O.C.'s Rancho Mission Viejo reflects rebound of housing market
With its tidy model homes, gleaming new clubhouses and rows of fresh wooden frames, the “village” of Sendero in south Orange County offers a pristine view of the new building boom.
The development — which will total about a thousand new homes on 690 acres when finished — shows the degree to which big builders are confident that real estate has stabilized.
Sendero is the first leg of a project that has been long in the works, called Rancho Mission Viejo. Developers expect 14,000 homes will go up in this massive, master-planned community over the next two decades.
The new-home project sits just east of San Juan Capistrano, on a bucolic stretch of one of the last big developable ranchos of Orange County. Land grants under Spanish, and then Mexican, rule called ranchos encouraged the settlement of big chunks of California during the 18th and 19th centuries, and led to the control of large swaths of land by select businessmen and families.
The entire Rancho Mission Viejo project is a master-planned community developed by a family-owned business with the same name. The ranch once spanned more than 200,000 acres, from which arose the cities of Rancho Santa Margarita and Mission Viejo, and the home developments of Ladera Ranch and Las Flores.
The area also includes several parks, nature reserves and the Marine Corps base at Camp Pendleton. Rancho Mission Viejo is the final housing project to grow out of the land held by the company.
“It is a very significant project, in one of the strongest markets in the United States,” said Steve Johnson, Southern California director of research firm Metrostudy. “Orange County is sort of the center of the universe in terms of development activity and the commitment of money.”
Shelved during the waning days of the last expansion, the new homes now for sale will meet a market characterized by high demand, short supply and rising prices. After hitting bottom last year, housing snapped into a sharp recovery this year, spurred on by low mortgage interest rates and relatively low prices.

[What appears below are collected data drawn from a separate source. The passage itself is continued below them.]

Calculated properties

CsTa8Te12 in P-1, No. 2 by r²SCAN+rVV10 => ρ 6.95 g/cm³, decomposition energy (negative if stable) 25 meV per atom, cohesion energy 5.11 eV atom⁻¹, Fermi-level density of states 0.28 per eV per atom
CdI2-type TiTe2 by r²SCAN+D4 => ρ 6.06 g/cm³, Fermi-level density of states 0.414 per eV per atom; vs experiment: density 6.28 g/cm³
W3TeS5 in Cmc2_1, No. 36 by r²SCAN+rVV10 => ρ 7.92 g/cm³, decomposition energy (negative if stable) 21 meV per atom, cohesion energy 5.55 eV atom⁻¹
Al2BiSb in I-42d, No. 122 by r²SCAN+rVV10 => ρ 5.24 g/cm³, decomposition energy (negative if stable) 14 meV per atom, cohesion energy 3.31 eV atom⁻¹
LuAuO2 in P6_3/mmc, No. 194 by r²SCAN => ρ 10.74 g/cm³, decomposition energy (negative if stable) 57 meV per atom, cohesion energy 5.78 eV atom⁻¹
Li5Au6Al in P2/m, No. 10 by r²SCAN => ρ 11.50 g/cm³, decomposition energy (negative if stable) 1 meV per atom, cohesion energy 3.21 eV atom⁻¹, Fermi-level density of states 0.25 per eV per atom
K3Co2TaN4 in P-1, No. 2 by r²SCAN => ρ 4.06 g/cm³, decomposition energy (negative if stable) 71 meV per atom, cohesion energy 4.35 eV atom⁻¹
V2CuGa4 in P4/mbm by r²SCAN => ρ 6.95 g/cm³, decomposition energy (negative if stable) 19 meV per atom, cohesion energy 3.76 eV atom⁻¹, Fermi-level density of states 0.30 per eV per atom
anatase-type ZrO2 by r²SCAN => ρ 4.75 g/cm³, decomposition energy (negative if stable) 48 meV per atom, cohesion energy 7.47 eV atom⁻¹; vs experiment: ZrO2 (phase not stated): density 5.7 g/cm³ (298 K), cohesive energy 7.573 eV per atom (heats of formation)
ScZrSi3Cl in Cmcm, No. 63 by r²SCAN => ρ 3.96 g/cm³, decomposition energy (negative if stable) 59 meV per atom, cohesion energy 5.18 eV atom⁻¹, Fermi-level density of states 0.20 per eV per atom
Ba2Mg2Zn2B3As4N3 in P-1, No. 2 by r²SCAN => ρ 4.38 g/cm³, decomposition energy (negative if stable) 58 meV per atom, cohesion energy 4.51 eV atom⁻¹
Ti4Au2SiC2 in P63/mmc by r²SCAN => ρ 8.48 g/cm³, decomposition energy (negative if stable) 34 meV per atom, cohesion energy 5.80 eV atom⁻¹, Fermi-level density of states 0.40 per eV per atom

“We think the timing was very good, and in the real estate business, timing is part of what you hope to get right,” said Paul Johnson, senior vice president of community development for Rancho Mission Viejo. “The real estate market is fully recovering.”
The return of new-home building has helped give the broader economy a boost.
New construction across the region has taken off this year. Builders began work on some 2,944 homes during the first three months of the year throughout Ventura, Los Angeles, Orange, Riverside and San Bernardino counties.
That’s a 7% increase from the previous quarter and nearly double the pace from the 1,513 homes started during the first three months of 2012, according to Metrostudy.
Orange County, the priciest market in Southern California, has seen its median home price rise 24% over the last year to $540,000 in May, according to real estate research firm DataQuick. With its affluence and comparatively low unemployment, the county has also emerged as one of the most attractive for builders, with much of the construction in the county concentrated in the pricier segments of the market.
The vast majority of newly built, single-family homes sold in the first three months of the year went for more than $500,000, Metrostudy said. Construction has also picked up, with a total of 761 homes started in the county in the first quarter, a sharp increase from the 444 started a year earlier.
Other big home developments are in the works. Luxury builder Toll Bros. last year snapped up a big chunk of land in south Orange County and is partnering with Shea Homes to construct more than 2,000 homes and apartments.
Building is underway on what will total 726 single-family homes and detached condominium units in Pavilion Park, the first part of the Great Park Neighborhoods development in Irvine.
Eight builders will be selling homes in the Sendero project, offering from 1,000-square-foot town homes to 3,000-square-foot detached houses. Also planned are 287 apartment units and a 10-acre retail plaza. Builders have already put in recreational facilities, including several parks, clubhouses, swimming pools, spas, hiking trails, bocce courts and a putting green.
Sendero opened to the public at large at the end of June. The developers expect homes to sell at a pace of about 300 a year.
A distinguishing factor of the Sendero project is one segment called Gavilan, which is reserved for those age 55 and older. Overall, roughly 40% of the Rancho Mission Viejo project will be reserved for the “active adult” market: those baby boomers who appreciate recreational facilities such as bocce ball courts and single-story homes.
Stan and Angela Sokolove are two of those buyers. The couple plans on ditching the condominium life in San Diego for a two-bedroom, one-story home with a second-floor loft space designed by builder Standard Pacific Homes.
They recently put down a deposit and signed the first round of paperwork for a model with a base price of $577,000, — which will rise after adding some upgrades that should include lighting and finishing that will give the home a contemporary look.
Attracted by the inter-generational schema of the development and all the already-built social spaces in the project — bocce ball courts, pools, a putting green and cocktail bars — the Sokoloves hope to move in October.
“It really is going to create a sense of community that we don’t have in downtown San Diego,” Stan Sokolove said. “The opportunity for connecting with people will be really strong.”